- Exercise passage:
########################################
While the invention has been described in connection with specific embodiments thereof, it will be understood that it is capable of further modification, and this application is intended to cover any variations, uses, or adaptations of the invention following, in general, the principles of the invention and including such departures from the present disclosure as come within known or customary practice in the art to which the invention pertains and as may be applied to the essential features hereinbefore set forth, and as fall within the scope of the invention and the limits of the appended claims.

Claims (13)

What is claimed is:
1. A printing apparatus, comprising:
a first printhead die having a first temperature mechanism that determines a temperature of said first printhead die;
a second printhead die having control logic and a second temperature mechanism that detects a temperature of said second printhead die;
a mechanism that permits propagation of a signal indicative of the temperature of said first printhead die to said second printhead die control logic; and
wherein said control logic compares a temperature of said first printhead die and a temperature of said second printhead die and produces a signal for heating said second printhead die when said second printhead temperature is lower than that of said first printhead temperature;
wherein said first printhead die includes control logic that produces a signal for heating said first printhead die when said first printhead die is lower in temperature than said second printhead die.
2. The apparatus of claim 1, wherein said temperature signal propagation mechanism is capable of propagating a signal indicative of the temperature of said second printhead die to said first printhead die.
3. The apparatus of claim 2, wherein the control logic of each printhead die is configured such that when the printhead die within which the control logic is located has a temperature lower than that indicated by the temperature propagation mechanism, a signal is generated by the subject control logic that increases the self temperature of that printhead die.
4. The apparatus of claim 2, wherein the control logic of each printhead die is configured such that when the printhead die within which the control logic is located has a temperature higher than that indicated by the temperature propagation mechanism, a signal is generated by the subject control logic that increases the temperature signal on said propagation mechanism.
########################################
- What the exercise asks:
Use the patent text on the printing apparatus to answer these questions.
1. How many claims does the heading give?
2. In claim 1, what does the first temperature mechanism determine?
3. According to claim 4, what does the signal generated by the subject control logic increase?
########################################
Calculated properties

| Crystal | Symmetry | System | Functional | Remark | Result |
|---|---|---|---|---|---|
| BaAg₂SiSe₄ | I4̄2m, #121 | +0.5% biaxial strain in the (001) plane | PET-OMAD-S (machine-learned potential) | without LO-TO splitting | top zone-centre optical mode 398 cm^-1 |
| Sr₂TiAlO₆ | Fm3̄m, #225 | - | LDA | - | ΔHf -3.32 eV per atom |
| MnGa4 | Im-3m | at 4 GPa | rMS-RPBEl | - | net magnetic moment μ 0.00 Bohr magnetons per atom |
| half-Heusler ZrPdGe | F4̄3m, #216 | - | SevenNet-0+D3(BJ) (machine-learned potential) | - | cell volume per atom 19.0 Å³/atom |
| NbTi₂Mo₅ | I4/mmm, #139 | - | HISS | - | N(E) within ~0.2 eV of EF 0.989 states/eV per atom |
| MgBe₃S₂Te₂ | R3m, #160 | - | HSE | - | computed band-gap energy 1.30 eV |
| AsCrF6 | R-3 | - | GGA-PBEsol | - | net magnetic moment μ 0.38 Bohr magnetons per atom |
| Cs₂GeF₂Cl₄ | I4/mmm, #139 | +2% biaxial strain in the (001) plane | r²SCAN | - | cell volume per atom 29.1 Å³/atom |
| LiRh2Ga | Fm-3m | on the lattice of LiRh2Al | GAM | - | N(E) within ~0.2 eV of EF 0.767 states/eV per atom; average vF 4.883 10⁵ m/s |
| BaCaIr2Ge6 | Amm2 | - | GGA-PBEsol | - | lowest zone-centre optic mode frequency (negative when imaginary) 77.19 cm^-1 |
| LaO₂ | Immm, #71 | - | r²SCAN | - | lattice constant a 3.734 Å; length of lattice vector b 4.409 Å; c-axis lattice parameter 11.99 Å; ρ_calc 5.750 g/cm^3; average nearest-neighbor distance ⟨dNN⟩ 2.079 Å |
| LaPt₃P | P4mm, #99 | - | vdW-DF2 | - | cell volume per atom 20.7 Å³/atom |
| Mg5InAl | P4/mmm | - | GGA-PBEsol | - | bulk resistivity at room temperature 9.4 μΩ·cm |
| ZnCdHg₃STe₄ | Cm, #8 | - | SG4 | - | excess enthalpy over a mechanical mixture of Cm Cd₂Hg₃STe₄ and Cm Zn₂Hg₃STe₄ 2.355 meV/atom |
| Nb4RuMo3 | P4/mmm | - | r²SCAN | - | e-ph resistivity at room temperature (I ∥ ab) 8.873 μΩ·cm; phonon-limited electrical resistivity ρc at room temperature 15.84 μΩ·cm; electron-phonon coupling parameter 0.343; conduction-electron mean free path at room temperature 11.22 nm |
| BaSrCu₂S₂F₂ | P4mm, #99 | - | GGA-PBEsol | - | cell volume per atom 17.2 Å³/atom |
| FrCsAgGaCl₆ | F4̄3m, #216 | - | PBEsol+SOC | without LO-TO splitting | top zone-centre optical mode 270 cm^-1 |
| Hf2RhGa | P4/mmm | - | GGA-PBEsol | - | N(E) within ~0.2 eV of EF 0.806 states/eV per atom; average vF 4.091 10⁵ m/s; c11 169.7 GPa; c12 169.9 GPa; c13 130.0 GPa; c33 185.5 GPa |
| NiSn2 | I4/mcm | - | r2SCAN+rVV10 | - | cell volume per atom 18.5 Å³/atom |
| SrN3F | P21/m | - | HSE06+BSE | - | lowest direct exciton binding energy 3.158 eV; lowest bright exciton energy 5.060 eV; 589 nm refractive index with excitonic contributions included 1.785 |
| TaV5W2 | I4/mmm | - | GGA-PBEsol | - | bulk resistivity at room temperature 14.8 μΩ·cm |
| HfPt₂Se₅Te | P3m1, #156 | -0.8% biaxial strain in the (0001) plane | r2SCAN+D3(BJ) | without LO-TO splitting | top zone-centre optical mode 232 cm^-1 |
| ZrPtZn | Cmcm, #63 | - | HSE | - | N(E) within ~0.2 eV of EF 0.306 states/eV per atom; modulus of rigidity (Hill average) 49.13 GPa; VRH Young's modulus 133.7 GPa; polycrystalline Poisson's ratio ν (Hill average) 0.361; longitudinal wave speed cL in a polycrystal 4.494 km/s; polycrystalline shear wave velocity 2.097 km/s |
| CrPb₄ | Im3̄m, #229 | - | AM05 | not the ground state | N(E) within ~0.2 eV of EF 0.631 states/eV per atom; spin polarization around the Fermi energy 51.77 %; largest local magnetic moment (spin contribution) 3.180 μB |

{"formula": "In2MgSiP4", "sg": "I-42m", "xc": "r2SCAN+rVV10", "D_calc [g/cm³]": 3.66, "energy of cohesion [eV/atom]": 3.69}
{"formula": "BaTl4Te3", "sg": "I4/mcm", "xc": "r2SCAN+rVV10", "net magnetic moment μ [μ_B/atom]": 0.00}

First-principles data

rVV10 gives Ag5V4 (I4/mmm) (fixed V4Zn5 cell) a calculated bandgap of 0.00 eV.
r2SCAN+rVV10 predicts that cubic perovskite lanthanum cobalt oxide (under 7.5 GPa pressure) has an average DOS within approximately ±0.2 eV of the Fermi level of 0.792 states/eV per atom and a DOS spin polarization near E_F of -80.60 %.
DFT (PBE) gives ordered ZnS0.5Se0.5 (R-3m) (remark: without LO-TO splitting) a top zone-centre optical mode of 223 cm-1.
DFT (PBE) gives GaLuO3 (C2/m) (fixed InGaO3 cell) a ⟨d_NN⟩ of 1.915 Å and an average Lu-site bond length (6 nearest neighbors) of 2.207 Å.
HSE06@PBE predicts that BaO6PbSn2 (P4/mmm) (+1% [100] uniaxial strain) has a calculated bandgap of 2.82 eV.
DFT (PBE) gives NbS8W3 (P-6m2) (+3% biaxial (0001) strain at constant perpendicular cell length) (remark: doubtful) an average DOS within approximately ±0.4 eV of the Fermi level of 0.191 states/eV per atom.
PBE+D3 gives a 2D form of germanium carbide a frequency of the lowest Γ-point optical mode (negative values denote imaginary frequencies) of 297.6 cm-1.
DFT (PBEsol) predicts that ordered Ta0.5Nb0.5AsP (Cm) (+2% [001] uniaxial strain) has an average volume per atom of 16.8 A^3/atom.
########################################
- Written solution:
1. 13.
2. The temperature of the first printhead die.
3. The temperature signal on the propagation mechanism.